On my mother’s side, it was more clear, but just as detached. Although she’s half Black, half Honduran, she never had any knowledge of her African ancestry, nor was she educated in the cultural practices from her Honduran side due to a messy divorce and estranged family members. That lack of knowledge prevented her from passing Latin traditions down to us kids.

So what was my culture?

Growing up, my parents did their best to educate us on certain elements of Black culture. My siblings and I were introduced to the genius of Black artists like Miles Davis, Sidney Portier, and Toni Morrison. They also educated our stomachs on the wonders of soul food like baked mac n cheese and bean pie. Those were bits of Black culture that I understood and loved.

But they didn’t amount to the same type of glitzy cultural affinity that I saw enjoyed by my White friends, who boasted about family vacations spent in ancestral hometowns like Dublin or Naples. Their “culture” could more easily be associated with another nation, in a faraway land. I felt that having had my family members both forcibly removed (as slaves) and forced to immigrate (from Honduras) to America, deprived me of a cultural identity I never had.

It wasn’t until years later that I found solace and made peace with what I once deemed as a missing past.

My “enlightenment” occurred in law school, when I returned to Boston, Massachusetts after almost a decade in Texas. Boston is the city where my parents fell in love, and later gave birth to my siblings and me. It is the city where my maternal grandmother took her shahada decades before my birth, altering the course of our family history by leading us to Islam.

And it was there, at a mosque that sits in the middle of a historically Black neighborhood at the intersection of Malcolm X Boulevard and King Street, where I finally understood that my homeland was not miles away in another part of the world--but here, in a pocket of America where American Islam took form.

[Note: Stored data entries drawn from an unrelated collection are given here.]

ZnCd3Ge4N8 (No. 1) by vdW-DF-C09 (remark: doubtful: it includes the strain energy of another functional's geometry) => ΔE_mix vs. Pna21 ZnGeN2 and Pna21 CdGeN2 13.99 meV/atom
Calculated properties

HSE06 on r²SCAN+rVV10 geometries gives Nd-doped polar orthorhombic HfO2 (Pca2₁) with Nd on 18.8% of cation sites and charge-compensating vacancies on 4.69% of O sites (stress-free, one quasi-random Hf26Nd6O61 cell, uniform polarization reversal through the tetragonal structure) (remark: not checked against measurements; the polar phase is strongly distorted; the tetragonal structure is distorted; the reversed state isn't stable) an energy barrier to the tetragonal phase of 31.8 meV per formula unit.
CCSD(T)//PBE0-D3(BJ) predicts that the gas-phase reaction PI3 → PI2 + I has an enthalpy of bond dissociation at 298 K of 177.0 kJ mol⁻¹.
PBEsol on HSE06 geometries gives an N dangling bond (backed by two Si) with S in place of the N (charge 0; 2.1 Å into the amorphous SiO2 from the interface; nearest its centre are S at 0.0 Å, Si at 2.1 Å and Si at 2.1 Å) in a stack of N-incorporated SiO2 on Si(001) (remark: atoms' shifts narrowly missed their lab check; one small model of the interface) a defect-induced initial-state ΔEB(Si 2p) for one atom at a distance of 3.5 Å from the defect center of 0.06 eV and a defect-induced initial-state ΔEB(Si 2p) for one atom at a distance of 3.6 Å from the defect center of -0.06 eV.
r²SCAN-D4//ωB97X-D3(BJ) predicts that dissociative electron attachment to gas-phase AsOI yielding AsI⁻ + O (remark: not checked against measurements) has a thermochemical threshold at 0 K of 3.61 eV.
PBEsol predicts that Pd-Si divacancy in orthorhombic PdSi (palladium monosilicide) (space group Pnma) (remark: the same calculation in r2SCAN missed its lab check on diffusion in compounds; a lower path may exist) has an Em (∥ a) of 0.84 eV, a diffusion activation energy Q along the a axis, defect formation plus migration, stoichiometric composition at 300 °C of 2.62 eV, a b-axis migration barrier of 0.76 eV, a total diffusion barrier along the b axis including defect formation, at stoichiometry and 300 °C of 2.55 eV, a migration energy Em (∥ c) of 0.84 eV and a defect formation energy plus migration barrier along the c axis, stoichiometric crystal at 300 °C of 2.62 eV.
ωB97M-V//ωB97X-D3(BJ) predicts that the gas-phase ion-pair formation e⁻ + PH2(SiH3) → PH(SiH3)⁺ (rearranged) + H⁻ + e⁻ (remark: not checked against measurements) has a thermochemical threshold at 0 K of 10.35 eV.
rev-vdW-DF2 gives one O atom filling a single Al vacancy in the top atomic layer of the Al-terminated (100) facet of NiAl (O relaxes off the site) (remark: this method missed its lab check on pure metals; the clean slab may be magnetic; metastable, as the impurity lies over 1 eV lower away from the site) a substitution energy of O for Al (O referenced to gas-phase H2O minus H2, Al to solid Al) of 1.02 eV.
CCSD(T)//PBE0-D3(BJ) predicts that the gas-phase reaction GaH2F → GaH2 + F (remark: not checked against measurements) has an enthalpy of bond dissociation at 298 K of 555.6 kJ mol⁻¹.
optB88-vdW//r²SCAN+rVV10 gives (ethylcyclopentadienyl)(pyrrolyl)ruthenium adsorbed on amorphous HfO2 with 6.7 OH per 100 Å² of surface (1.19 nm² cell) (remark: not checked against measurements; one patch of a glass that a learned potential made) a molecular adsorption energy (negative if bound) of -1.96 eV.
vdW-DF2 predicts that hexafluoroacetylacetone (enol) adsorbed on Ru(0001), with a full layer of H in fcc hollows (coverage 0.99 per nm², intact) (remark: not checked against measurements) has an E_slab+ads − E_slab − E_ads,free of -0.53 eV.
PBEsol on rescaled r²SCAN geometries predicts that a free-standing 0.9 nm thick (010) film of orthorhombic TiSi2 (titanium disilicide) (space group Cmcm) (6 atomic layers, both faces Si-terminated and cut 1.99 Å above the next Ti layer) (remark: not checked against measurements) has an energy per atom relative to the bulk crystal at 0 K (excess atoms referenced to diamond-structure Si) of 0.349 eV/atom and a 0 K surface excess energy per nominal area with a diamond-cubic silicon reservoir for off-stoichiometric atoms of 1.80 J/m2.
r²SCAN ΔSCF on r²SCAN+rVV10 geometries gives a Cl atom (bonded to O and Zn of the surface) of reacted Cl2 (split into Cl (on Zn) and Cl (on O and Zn)) on bare amorphous InGaZnO4 (coverage 0.86 per nm²) (remark: not checked against measurements; one small patch, and a learned potential made the glass; other products may be lower) a ΔBE_initial(Cl 2p3/2) vs Cl bonded to Cl in gas-phase Cl2 of 1.53 eV.
r²SCAN with a full core hole predicts that an O atom (neighbours Ga at 1.85 Å (which has 4 O), Ga at 1.85 Å (4 O), In at 2.15 Å (5 O)) in amorphous In-Ga-Zn-O (In:Ga:Zn = 2:2:1) (defect-free, quenched sample 4, 1 eV broadening, energy scale calibrated to ZnO's measured peak) (remark: not checked against measurements; a learned potential made the glass) has an O K-edge absorption cross section at the 1st of 4 peaks of 1.05 Mb, a maximum cross-section σ_max of O K-edge absorption peak 2 of 4 of 0.92 Mb, an oxygen K-edge X-ray absorption cross section at peak 3 of 4 of 0.72 Mb and a σ_abs at the 4th of 4 O K-edge maxima of 0.43 Mb.
DD-PBE0 on HSE06 geometries gives substitutional Al adjacent to substitutional N (Al_Si–N_Si) in diamond cubic silicon (space group Fd-3m) (charge -1, spin 1/2, about Cs symmetry, nucleus: Si with 4 Si at 2.35 to 2.36 Å, 3.77 Å from the atom with the most spin) (remark: the isotropic part lacks core polarization) an isotropic HFCC of ²⁹Si of -29.5 MHz and a b(²⁹Si) (A∥ = a + 2b) of -3.34 MHz.
DD-PBE0 gives a-InGaZnO (In:Ga:Zn = 1:3:6) with one O atom replaced by Cl (at an O site originally bonded to Ga at 1.84 Å, Zn at 1.99 Å, Zn at 2.01 Å, Zn at 2.07 Å) (remark: a learned potential made the glass; not checked against measurements; one site in one model) a reaction energy for filling the oxygen vacancy with ½Cl2 (charge state 0 → +1, Fermi level at the CBM, negative if favorable) of -1.68 eV and a reaction energy for filling the oxygen vacancy with ½Cl2 (charge state +2 → +1, Fermi level at the CBM, negative if favorable) of -2.72 eV.
HSE06 on r²SCAN geometries predicts that an O atom (bonded to 2 In and 1 Zn; to 3 In and 1 Zn without the defect; 2.64 Å from the defect) at interstitial H (charge -1; as H on metal; nearest metals In at 1.8 Å, In at 1.9 Å, Zn at 2.9 Å, In at 3.0 Å and Zn at 3.4 Å) in amorphous In-Zn oxide (In:Zn = 2:1) (remark: such values missed their lab check; a learned potential made the glass; usually not the lowest form at this charge) has a ¹⁷O quadrupole coupling C_Q (eQV_zz/h) of -2.40 MHz.
ωB97M-V/SMD//B3LYP-D4 with no outer waters predicts that the aqueous species Co(H2PO4)(H2O)5⁺ (octahedral, quartet, ligand bound by 1 phosphoryl O, protonated at phosphoryl O ×2; ligand, in any protonation state: phosphate) has a Wiberg bond order from Co to the ligand's phosphoryl O of 0.19, a lowest Co–H2O bond order (Wiberg) of 0.15 and a WBI_max(Co–OH₂) of 0.16.
RPBE//rev-vdW-DF2 gives the reaction TiCp2* → Ti(cyclo[CCHCHCHCH])(Cp)* + H* on N/Ti-terminated TiN(100) (remark: this method puts whole depositions too far uphill) a ΔEr (each adsorbed species calculated separately) of 0.14 eV.
PBEsol (partly with r²SCAN force constants) + T-matrix and Boltzmann transport gives P on Ga's site in zinc-blende GaAs (space group F-43m) (charge +2, no free-carrier scattering, 1e20 defects/cm³) (remark: the same calculation in r2SCAN missed its lab check on dopants that give free carriers; the defect's scattering is probably a little low) a lattice thermal conductivity at 300 K with a boundary scattering length of 20 nm of 5.04 W/m·K, a lattice thermal conductivity at 300 K with a boundary scattering length of 100 nm of 10.4 W/m·K and a lattice thermal conductivity at 300 K with a boundary scattering length of 1000 nm of 19.6 W/m·K.
scalar-relativistic r²SCAN predicts that an isolated pair of neutral H and Bi atoms (lowest electronic state found, positive if the Bi end is positive) has a dipole moment μ at an interatomic distance of 0.7 Å of -0.89 D, a dipole moment μ at an interatomic distance of 0.8 Å of -1.13 D, a dipole moment μ at an interatomic distance of 0.9 Å of -1.21 D, a dipole moment μ at an interatomic distance of 1 Å of -1.15 D, a dipole moment μ at an interatomic distance of 1.1 Å of -1.00 D and a dipole moment μ at an interatomic distance of 1.2 Å of -0.79 D.
PBEsol gives (Zn, Zr)-codoped w-GaN with Zn on 12.5% and Zr on 12.5% of cation sites (stress-free, one quasi-random Ga36Zn6Zr6N48 cell) (remark: the same calculation in r2SCAN+rVV10 missed its lab check) an ε∞,⊥ of 6.50 and an ε∞,∥ of 6.79.
PBEsol predicts that rutile TiO2 ((101) film strained 25% of the way to the lattice of RuO2, space group P21/c) (remark: not checked against measurements; its symmetry isn't settled) has a strain energy E_strain relative to the zero-stress cell of 1.1 meV per formula unit, a mean in-plane stress σ∥ (tension positive) of -1.3 GPa, an in-plane epitaxial strain applied through basal lattice constant a (positive for tension) of -0.69 % and an in-plane misfit strain from the c lattice constant (tensile positive) of 1.31 %.
r²SCAN ΔSCF on r²SCAN+rVV10 geometries gives a C atom (in C4F3; bonded to 2 C, and to 3 W of the surface) of reacted hexafluorobutadiene (split into 3 × F (on W) and C4F3 (on W)) on bare W(110) (coverage 0.88 per nm²) (remark: not checked against measurements; other products may be lower) a core-level C 1s binding-energy shift (relative to C bonded to 2 C and F in gaseous C4F6, after adding the adsorbate-free surface's work function) of -5.13 eV, an initial-state part of the C 1s shift (relative to C bonded to 2 C and F in gaseous C4F6, after adding the adsorbate-free surface's work function) of -1.40 eV and a final-state (screening) part of the C 1s shift (relative to C bonded to 2 C and F in gaseous C4F6, after adding the adsorbate-free surface's work function) of -3.73 eV.
optB88-vdW//rev-vdW-DF2 gives RhH(PF3)4 on Rh(111) (remark: the same calculation in rev-vdW-DF2 missed its lab check on binding energies; an adsorbed state has a lower form, perhaps behind a barrier) a Gibbs adsorption energy within the harmonic approximation at 200 °C and 10 Pa of 0.23 eV, a Gibbs adsorption energy within the harmonic approximation at 300 °C and 10 Pa of 0.55 eV and a Gibbs adsorption energy within the harmonic approximation at 400 °C and 10 Pa of 0.86 eV.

My time in Boston allowed me to become better acquainted with the history of Black Muslims in America. A history that begins with Muslims being captured in Africa, sold to U.S slave owners, and stripped of their religion, but ends with their successors returning to the deen through the Nation. I learned about Black Americans like Malcom X, who found solace in the beautiful words of our Rasul who taught that no man is better than another based on the color of his skin. And it was there where I discovered how Black Americans began to foster community, deepening their love of Allah by fulfilling the Prophetic etiquette of speaking up in the face of injustice.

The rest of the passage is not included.